Champions Avoid ’Dega Wild Card Woes

Champions Avoid ’Dega Wild Card Woes 
Jeff Gordon has won six times at Talladega Superspeedway, best among active NASCAR Sprint Cup competitors.
But the four-time champion knows first-hand why Sunday’s Camping World RV Sales 500 (2 p.m. ET ESPN, MRN, SiriusXM Satellite Radio) is called a wild card event in the Chase for the NASCAR Sprint Cup™.
Gordon has celebrated in the 2.66-mile track’s Victory Lane. But more often – nine times in 42 starts to be exact – the 42-year-old Californian has failed to finish a Talladega race.
He arrives in Alabama this week fourth in the Chase standings, 36 points behind leader Matt Kenseth. A seventh win would be nice; a solid finish will keep his hopes for a fifth title intact.

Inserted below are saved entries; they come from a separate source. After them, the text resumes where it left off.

Simulation summary

| compound | space group | system | functional | remark | mean distance between the Al site and its first-shell neighbors [angstrom] |
|---|---|---|---|---|---|
| Al$_6$NPAs$_4$ | Pm, monoclinic | - | DFT-r2SCAN | - | 2.330 |
| Al$_4$NP$_2$As | Pm, monoclinic | using the Ga$_4$NP$_2$As cell parameters | DFT-PBEsol | doubtful: the result may have an error that comes from the set-up or the analysis | 2.238 |
| Al5N3As2 | C2 | - | DFT-r2SCAN | - | 1.955 |
| Al$_6$NP$_3$As$_2$ | Pm, monoclinic | - | DFT-r2SCAN | - | 2.300 |
| Al2BNP2 | Cm | - | DFT-r2SCAN | - | 1.954 |
| Al$_5$N$_2$As$_2$Sb | Cm, monoclinic | - | DFT-r2SCAN | - | 2.150 |
| La$_2$PdPtAl$_2$N$_2$ | P2$_1$/m, monoclinic | - | DFT-r2SCAN | - | 1.862 |
| InAl3O6 | C2/m | - | DFT-r2SCAN | - | 1.872 |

“You’ve got to go in there with a positive attitude and fight and do your best and try to avoid whatever may occur there or what’s going to occur there and hope that you come out with a race car,” said Gordon, who continues to pursue his first victory of the 2013 season. “It doesn’t even have to be in one piece, it just needs to get across the line with a decent finish.”
Talladega has been a defining race during the Chase era. Gordon lost the points lead with a 19th-place finish in 2004. A year later, Jimmie Johnson finished 31st and fell from first to fourth – a stumble from which Johnson didn’t recover. Jeff Burton saw a 69-point advantage slip to six after finishing 27th in 2006. He also failed to win the championship.
No. 1 ranked drivers have fared better in subsequent years with just one – Johnson in 2007 – losing a points lead at Talladega. Only Carl Edwards, 11th in 2010, has finished outside the top 10 in the track’s Chase event. Interestingly, Edwards ended up losing the championship to Tony Stewart on a tie-breaker.
No NASCAR Sprint Cup champion has won Talladega’s Chase race during a title season. Stewart’s and Johnson’s second-place finish in 2005 and 2007, respectively, are best. The eventual champion has recorded three top-five and eight top-10 finishes. Their average finish, with just a single DNF, is 7.7.
 Talladega has punished the driver that ultimately holds the season’s runner-up position. Five of the nine have finished 23rd or worse with an average finish of 18.8.
The points leader after five Chase races has won the championship five times and in four of the past five seasons.